Pascal's Triangle

Pascal's triangle is the triangle formed when adding the numbers immediately above to the right and above to the left. See the image below, which is taken from Wikipedia:

The challenge is to return the numbers on a given line, which will require constructing the triangle up to that point.

Approach

Generate a recursive function that builds the triangle until we reach the number provided as an argument to the function. At that point, instead of continuing with recursion, return the numbers generated at that line.

JS

const pascalTriangle = (line, triangle = [[1]]) => {
  if (triangle.length >= line) return triangle[line - 1];
  const newLine = [];
  for (let i = 0; i < triangle.length + 1; i++) {
    const left = triangle[triangle.length - 1][i - 1] || 0;
    const right = triangle[triangle.length - 1][i] || 0;
    newLine.push(left + right);
  }
  return pascalTriangle(line, [...triangle, newLine]);
}

This was a fun one to imagine, and whiteboarding definitely makes this quick. Our base case is that we've reached the line we want, so at that point we return the line from the triangle. The recursive case is that we are still building the triangle, so we create a new row array, and then loop through all the elements of the previous line + 1 so that we are growing the triangle.
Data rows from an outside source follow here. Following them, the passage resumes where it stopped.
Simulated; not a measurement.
{"formula": "MoGaAl4", "space_group": "P6_322", "property": "relaxed structure and formation energy", "method": {"name": "r²SCAN", "program": "dft", "known_error": "On alloys and other crystals with few anions or none in our tests, it missed measured formation enthalpies by 0.05 eV per atom and volumes by 1.5% on average. Its competing phases and elements may have used any of our builds. Put on one zero, their energies agreed within 0.13 meV per atom in nine of ten, but about one magnetic run in fifty ended in another state."}, "notes": ["A learned potential took the relaxation's first steps, and DFT finished it. No distortion of lower symmetry was looked for, except any that an order of spins or orbitals brings, so the crystal may be unstable against one.", "The hull is built from a list of measured and predicted phases of these elements, in the same method. Most of those were relaxed by a learned potential and then loosely by DFT, which in a few left the potential's cell as it was.", "In our tests the cohesive energies of 22 transition metals missed by 0.4 eV per atom on average, and a compound carries its elements' errors in proportion.", "The states at the Fermi level are averaged over about 0.1 eV.", "A label such as Al1 counts that element's sites, in the structure's order.", "The formation energy is relative to bcc Mo, α-Ga and fcc Al.", "Our list of phases has no other structure of this formula, so none was compared."], "values": {"formation_energy_eV_per_atom": -0.22, "energy_above_hull_meV_per_atom": 31, "cohesive_energy_eV_per_atom": 4.03, "band_gap_eV": 0.0, "states_at_fermi_level_per_eV_per_atom": 0.15, "unenhanced_sommerfeld_coefficient_mJ_per_K2_per_mol_of_atoms": 0.35, "density_g_per_cm3": 5.0, "volume_Å3_per_atom": 15.13, "magnetic_order": "none", "dimensions_of_bonding": 3, "is_polar": false, "nearest_neighbours_Å": {"Ga–Al": 2.72, "Mo–Al": 2.72, "Al–Al": 2.74}, "neighbours": {"Mo": "9 Al (6 at 2.72 and 3 at 2.83 Å) and 3 Ga at 2.83 Å [cuboctahedron]", "Ga": "9 Al (6 at 2.72 and 3 at 2.83 Å) and 3 Mo at 2.83 Å [cuboctahedron]", "Al1": "6 Al at 2.74 Å, 3 Mo at 2.83 Å and 3 Ga at 2.83 Å [cuboctahedron]", "Al2": "2 Mo at 2.72 Å, 2 Ga at 2.72 Å and 8 Al (2 at 2.74, 4 at 2.81 and 2 at 2.86 Å) [anticuboctahedron]"}, "lowest_mixture_of_other_formulas": [{"formula": "MoAl5", "space_group": "P6_322", "share_of_atoms": 0.5, "formation_energy_eV_per_atom": -0.266, "structure_is_from": "the Materials Project"}, {"formula": "MoAl3", "space_group": "C2/m", "share_of_atoms": 0.333, "formation_energy_eV_per_atom": -0.355, "structure_is_from": "the Materials Project"}, {"formula": "Ga", "share_of_atoms": 0.167}], "energy_above_that_mixture_meV_per_atom": 31}, "structure": {"cell": {"a": 4.895, "c": 8.751}, "sites": [["Mo", "2c", "1/3", "2/3", 0.25], ["Ga", "2d", "1/3", "2/3", 0.75], ["Al", "2b", 0, 0, 0.25], ["Al", "6g", 0.6623, 0, 0]], "relaxed_in": "r²SCAN", "before_relaxation": {"source": "a calculated one, made by putting other elements into a structure from the Materials Project or the Crystallography Open Database and relaxing it with the learned potential PET-OMat", "space_group": "P6_322", "cell": {"a": 4.91, "c": 8.854}, "sites": [["Mo", "2c", "1/3", "2/3", 0.25], ["Ga", "2d", "1/3", "2/3", 0.75], ["Al", "2b", 0, 0, 0.25], ["Al", "6g", 0.662, 0, 0]]}}, "notes_on_the_results": {"notes": ["No moments survive from a start with parallel spins.", "Its electrons could fill whole bands, but these overlap the next by at least 1.55 eV."]}, "run_times": {"relaxation_and_ground_state": ["The learned potential PET-MAD, first guess at the structure, which DFT may not use (12 atoms): 13 s on 4 vCPUs (AMD EPYC).", "r²SCAN single point, 4 runs (12 atoms): from 7 s (196 k-points, light settings) to 14 s (196 k-points, spin-polarised, light settings) on 4 vCPUs (AMD EPYC), summing to 46 s.", "r²SCAN relaxation (12 atoms, 320 k-points, 5 steps): 12 s on 16 vCPUs (AMD EPYC).", "r²SCAN single point with band energies (12 atoms, 320 k-points, bands at 128 k-points): 9 s on 16 vCPUs (AMD EPYC).", "Together these used 9.5 vCPU-minutes."]}}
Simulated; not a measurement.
{"formula": "SrPd5P2", "space_group": "Immm", "property": "relaxed structure and formation energy", "method": {"name": "r²SCAN", "program": "dft", "known_error": "On compounds other than oxides and halides in our tests, it missed measured formation enthalpies by 0.06 eV per atom and volumes by 1.6% on average. Its competing phases and elements may have used one too. Put on one zero, their energies agreed within 0.13 meV per atom in nine of ten, but about one magnetic run in fifty ended in another state."}, "notes": ["A learned potential took the relaxation's first steps, and DFT finished it. No distortion of lower symmetry was looked for, except any that an order of spins or orbitals brings, so the crystal may be unstable against one.", "The hull is built from a list of measured and predicted phases of these elements, in the same method. Most of those were relaxed by a learned potential and then loosely by DFT, which in a few left the potential's cell as it was.", "In our tests the cohesive energies of 22 transition metals missed by 0.4 eV per atom on average, and a compound carries its elements' errors in proportion.", "The states at the Fermi level are averaged over about 0.1 eV.", "A label such as Pd1 counts that element's sites, in the structure's order.", "The formation energy is relative to fcc Sr (ferromagnetic in r²SCAN, unlike the real metal; the moments lower that metal by about 8 meV per Sr atom), fcc Pd (ferromagnetic in r²SCAN, unlike the real metal; the moments lower that metal by about 10 meV per Pd atom) and black P (measured enthalpies usually start from red P or else from white P, which lies higher).", "Our list of phases has no other structure of this formula, so none was compared."], "values": {"formation_energy_eV_per_atom": -0.728, "energy_above_hull_meV_per_atom": 41, "cohesive_energy_eV_per_atom": 4.36, "band_gap_eV": 0.0, "states_at_fermi_level_per_eV_per_atom": 0.66, "unenhanced_sommerfeld_coefficient_mJ_per_K2_per_mol_of_atoms": 1.55, "density_g_per_cm3": 8.29, "volume_Å3_per_atom": 17.06, "magnetic_order": "none", "dimensions_of_bonding": 3, "is_polar": false, "nearest_neighbours_Å": {"Pd–P": 2.3, "Sr–P": 3.21}, "neighbours": {"Sr": "4 P at 3.21 Å [SrP₄ square, angles 80 to 100°]", "Pd1": "2 P at 2.30 Å (180° apart) and 8 Pd at 2.90 Å", "Pd2": "3 P (1 at 2.32 and 2 at 2.59 Å) and 6 Pd at 2.72 to 3.03 Å", "P": "7 Pd (1 at 2.30, 2 at 2.32 and 4 at 2.59 Å) and 2 Sr at 3.21 Å"}, "shortest_distances_of_other_pairs_Å": {"Sr–Pd": 3.31}, "lowest_mixture_of_other_formulas": [{"formula": "SrPd6P2", "space_group": "Pa-3", "share_of_atoms": 0.562, "formation_energy_eV_per_atom": -0.739, "structure_is_by_analogy": true}, {"formula": "SrPd4P2", "space_group": "Pnma", "share_of_atoms": 0.438, "formation_energy_eV_per_atom": -0.808, "structure_is_by_analogy": true}], "energy_above_that_mixture_meV_per_atom": 41}, "structure": {"cell": {"a": 4.119, "b": 6.944, "c": 9.544}, "sites": [["Sr", "2a", 0, 0, 0], ["Pd", "2d", 0.5, 0, 0.5], ["Pd", "8l", 0, 0.196, 0.3414], ["P", "4j", 0.5, 0, 0.2585]], "relaxed_in": "r²SCAN", "before_relaxation": {"source": "a calculated one from the Open Quantum Materials Database", "space_group": "Immm", "cell": {"a": 4.133, "b": 7.01, "c": 9.629}, "sites": [["Sr", "2a", 0, 0, 0], ["Pd", "2d", 0.5, 0, 0.5], ["Pd", "8l", 0, 0.1964, 0.3421], ["P", "4j", 0.5, 0, 0.2583]]}}, "notes_on_the_results": {"notes": ["Through its 4 P, Sr shares edges with 2 Sr and 4 Pd, and corners with 20 Pd. Through its 2 P, Pd1 shares corners with 4 Sr and 12 Pd (Pd–P–Pd 72 to 114°). Through its 3 P, Pd2 shares edges with 1 Sr and 3 Pd, and corners with 4 Sr and 12 Pd (Pd–P–Pd 72 to 144°).", "The relaxed crystal is itself among the listed phases, one from OQMD.", "No lower state came from starting with parallel or opposed spins."]}, "run_times": {"relaxation_and_ground_state": ["The learned potential PET-MAD, first guess at the structure, which DFT may not use (8 atoms): 13 s on 4 vCPUs (Intel Xeon).", "r²SCAN single point, 9 runs (8 atoms): from 13 s (72 k-points, spin-polarised) to 30 s (720 k-points) on 4 vCPUs (AMD EPYC), summing to 3.0 min.", "r²SCAN single point, 2 runs (spin-polarised, light settings): 9 s (8 atoms, 288 k-points) and 12 s (16 atoms, 144 k-points) on 16 vCPUs (AMD EPYC).", "r²SCAN relaxation (8 atoms, 288 k-points, 6 steps): 10 s on 16 vCPUs (AMD EPYC).", "r²SCAN single point with band energies (8 atoms, 320 k-points, bands at 244 k-points): 12 s on 16 vCPUs (AMD EPYC).", "Together these used 24 vCPU-minutes."]}}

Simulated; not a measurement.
{"formula": "Sr4As2O", "space_group": "P2_1/m", "property": "refractive index and optical absorption", "method": {"name": "r²SCAN+rVV10 by independent particles, moved to HSE06's gap, without excitons, local fields, phonons or spin–orbit coupling", "program": "dft", "known_error": "In our tests on 54 crystals with direct gaps over 1.2 eV, it missed the refractive index measured below the gap by 3% on average, while Abbe numbers were about a quarter too high, and absorption near the edge was often only half the measured."}, "caution": "Some of these results are doubtful; see the notes after them.", "values": {"refractive_index_at_long_wavelengths": 2.72, "electronic_permittivity": 7.38, "refractive_index_at_589_nm": 3.16, "refractive_index_at_589_nm_by_polarisation": {"along b": 3.04, "at 5° from c": 3.06, "nearly perpendicular to the bc plane": 3.38}, "birefringence_at_long_wavelengths": 0.234, "birefringence_at_589_nm": 0.347, "abbe_number": null, "onset_of_direct_absorption_at_1_per_μm_eV": 1.33, "onset_above_band_gap_eV": 0.48, "onset_of_direct_absorption_at_10_per_μm_eV": 1.96, "direct_absorption_at_589_nm_per_μm": 12, "efficiency_of_an_ideal_solar_cell_0.5_μm_thick_by_direct_absorption_percent": 21.2}, "structure": {"cell": {"a": 6.98, "b": 6.943, "c": 8.995, "beta": 109.18}, "sites": [["Sr", "2e", 0.0534, 0.25, 0.3577], ["Sr", "2e", 0.0821, 0.25, 0.9264], ["Sr", "4f", 0.4889, 0.0072, 0.2549], ["As", "2e", 0.7042, 0.25, 0.0459], ["As", "2e", 0.7705, 0.25, 0.5693], ["O", "2e", 0.2563, 0.25, 0.1972]], "relaxed_in": "r²SCAN+rVV10", "starting_structure": "a calculated one from the Alexandria database"}, "ground_state": {"method": "r²SCAN+rVV10", "program": "dft", "energy_above_hull_meV_per_atom": 124, "magnetic_order": "none"}, "notes_on_the_results": {"notes": ["Every transition is moved up by 0.21 eV, which makes the least direct gap 0.85 eV, as in HSE06. That is also its band gap.", "The transition across r²SCAN+rVV10's least direct gap, at Γ, is weak: its Kane energy 2|p|²/m is 0.61 eV, as a mean over polarisations. The first transition at that point whose mean Kane energy is 1 eV or more lies 0.49 eV higher.", "Direct absorption that is under 1 per μm, but can still matter in a thick piece, begins at the least direct gap of 0.85 eV.", "Some polarisation reaches 1 per μm at 0.93 eV, and at 1.78 eV all of them do, a spread of 0.85 eV. The first polarisation lies at 29° from c and the last at 3° from c, 26° apart.", "Up to 8 eV, the mean ε₂, smoothed by 0.1 eV, has peaks of 6.3 at 2.6 eV and 10 at 3.8 eV.", "Light of 589 nm lies above the direct gap, so the index there is the real part of a complex one, which we haven't tested and which can change fast with the wavelength. The mean index rises by 0.0455 from 656 to 486 nm, for an Abbe number of 47.5, which doesn't count, since the crystal absorbs at or near those wavelengths.", "Sunlight (AM1.5G) offers 52.3 mA/cm² above the band gap of 0.85 eV, of which a film 500 nm thick on a mirror, with no reflection at its front, absorbs 41.0. With only the radiative loss of a perfect absorber with that gap, a film's efficiency would be 21.2%.", "The onsets share the error of HSE06's gap. In our tests on 27 semiconductors to which it gave under 1 eV, HSE06 missed the measured gap by 0.2 eV on average.", "The remaining notes are on the crystal's structure and ground state.", "The crystal lies 124 meV per atom above another structure of this formula, one from the Materials Project in space group I4/mmm.", "At its size, the gap in r²SCAN+rVV10 is typically 20 to 40% too narrow, by our tests, and can be under half the real one."]}, "run_times": {"this_property": ["HSE06 single point with band energies (14 atoms, 36 k-points, bands at 2 k-points): 18 s on 32 vCPUs (AMD EPYC).", "r²SCAN+rVV10 single point with independent-particle optics (14 atoms, 80 k-points, 189 bands, k·p interpolation between the k-points): 39 s on 16 vCPUs (AMD EPYC).", "r²SCAN+rVV10 single point with independent-particle optics (14 atoms, 80 k-points, 1 k-point for the optics, 63 empty bands): 18 s on 16 vCPUs (AMD EPYC).", "Together these used 25 vCPU-minutes."]}}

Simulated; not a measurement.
{"formula": "Ti2PdSi2", "space_group": "P4/mbm", "property": "optical response and colour of a metal", "method": {"name": "r²SCAN", "program": "dft", "known_error": "In our tests on 21 metals, its reflectance near 633 nm missed the measured one by 4 percentage points in the median, but by 19 to 28 in copper, TiN and AuAl₂, and in an earlier test by 38 in VN."}, "notes": ["The spectrum is that of independent particles, without local fields or spin–orbit coupling. The free electrons' damping isn't calculated, but taken as 0.1 eV. The transitions between bands are smeared by 0.1 eV, and their lifetimes, which would smooth peaks and dips, are left out.", "A reflectance is a flat surface's at normal incidence, and the colour is that of its mirror reflection in daylight. They and ε are means over polarisations. The film is free-standing and has that mean ε, and the sunlight is AM1.5G. The sphere is far smaller than the wavelength, and a value for a range is a mean over photon energy.", "The lowest plasmon is taken as the first energy at which ε₁ rises through zero with an ε₂ under 2, or under 5 if that zero is sharp. The strongest peak of energy loss can lie far higher. Over 8 eV ε₁ often grazes zero, so the plasmon can be many eV wide, and another zero could have counted. Its energy hasn't been tested against measurement."], "values": {"unscreened_plasma_energy_of_free_electrons_eV": 2.23, "least_unscreened_plasma_energy_over_polarisations_eV": 1.97, "polarisation_of_plasmon_and_onset": "across c", "lowest_plasmon_eV": 18.91, "interband_onset_eV": null, "reflectance_percent": {"450 nm": 46, "550 nm": 48, "633 nm": 52, "650 nm": 53}, "permittivity_at_633_nm": {"ε1": 2.0, "ε2": 20}, "interband_ε2": {"0.5 eV": 55, "0.75 eV": 39, "1 eV": 44, "1.25 eV": 28, "1.5 eV": 24, "2 eV": 19, "3 eV": 13, "5 eV": 10}, "colour_CIELAB": {"L*": 75, "a*": 2, "b*": 4, "C*": 4}, "sunlight_absorbed_by_an_opaque_piece_percent": 47, "daylight_through_a_10_nm_film_percent": 26, "width_of_hyperbolic_range_eV": 0.0, "absorption_of_a_small_sphere_in_water_um2_per_um3": {"400 to 700 nm": 14, "700 to 1350 nm": 4.9}, "mean_interband_ε2_from_800_to_2500_nm": 37}, "structure": {"cell": {"a": 6.237, "c": 3.783}, "sites": [["Ti", "4g", 0.1688, 0.6688, 0], ["Pd", "2b", 0, 0, 0.5], ["Si", "4h", 0.3683, 0.8683, 0.5]], "relaxed_in": "r²SCAN", "starting_structure": "a calculated one from the Alexandria database"}, "ground_state": {"method": "r²SCAN", "program": "dft", "energy_above_hull_meV_per_atom": 33, "magnetic_order": "none"}, "notes_on_the_results": {"notes": ["The free electrons' plasma energy is 2.23 eV (2.3 across c and 2.0 along c). The plasmon is given for light polarised across c, where the crystal conducts best. That polarisation's ε₁ first rises through zero at 0.29 eV, but with an ε₂ of 65 that is too damped to count as a plasmon. The lowest zero that is sharp, or has little loss, is the plasmon at 18.91 eV.", "Up to 8 eV, the mean ε₂ of the transitions between bands has local peaks of 55 at 0.5 eV and 9.9 at 6.0 eV. For light polarised across c, the ε₂ of the transitions between bands is already over 1 at 0.3 eV, the lowest energy that is looked at, so no onset is given. A clear window, in which it stays under 1 just above the plasmon, is looked for only where the plasmon lies under 5 eV.", "At 633 nm, depending on the polarisation, it reflects 53% across c and 50% along c, a contrast of 3 points.", "The absorption of a small sphere of it in water has no strong, clear peak between 0.5 and 5 eV, but rises to 50 μm² per μm³ by 5 eV. The sphere's plasmon needs ε₁ near −3.5 and a small ε₂.", "From 5.94 eV to 6.54 eV, ε₁ is negative for one polarisation and positive for another, and that is the widest of several such stretches. But to count as hyperbolic it has to be larger in size than ε₂ in both, and no such range is 0.05 eV wide. Within that stretch it comes nearest at 6.06 eV, where ε is 1.6 + 9.6i across c and −1.7 + 10i along c."]}, "run_times": {"this_property": ["r²SCAN single point with independent-particle optics (10 atoms, 400 k-points, 200-point k-mesh for the optics, 128 bands, k·p interpolation between the k-points): 75 s on 4 vCPUs (AMD EPYC)."]}}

If either the upper-left (i-1) or -right (i) elements don't exist (i.e. we are at the edges of the triangle), we simply don't add anything to what we have. There is an argument here to ignore those edges because the edges will always be a 1, but I like this solution because we can change the starting number given by the default parameter and see how that affects the triangle -- it would be the same as recursively multiplying each element in the triangle.

After doing this solution and researching possible better ones, I came across this formula that gives the result in constant time:

lineNumber! / ((lineNumber - i + 1)! * (i - 1)!)

where i is the position on the line. This significantly changes the problem and makes it a simple function call. I will put those answers below and won't provide an explanation, since they will both be simple loops.

(defn factorial [x]
  (if (> x 1)
    (* x (factorial (dec x)))
    1))

(defn get-tri [line i]
  (/ (factorial line) (* (factorial (inc (- line i))) (factorial (dec i)))))

func factorial(x int) int {
	if x > 1 {
		return x * factorial(x - 1)
	} else {
		return 1
	}
}

func tri(line, i int) int {
	return factorial(line) / ( factorial(line - i + 1) * factorial(i - 1) )
}

As you can see, most of the code is in creating the factorial function, as the retrieval of a triangular number is simply an algebraic equation. While this solution is fast and efficient, I didn't come up with it myself, which leaves a bitter taste in my mouth. Here's to hoping for a more thought-provoking challenge tomorrow!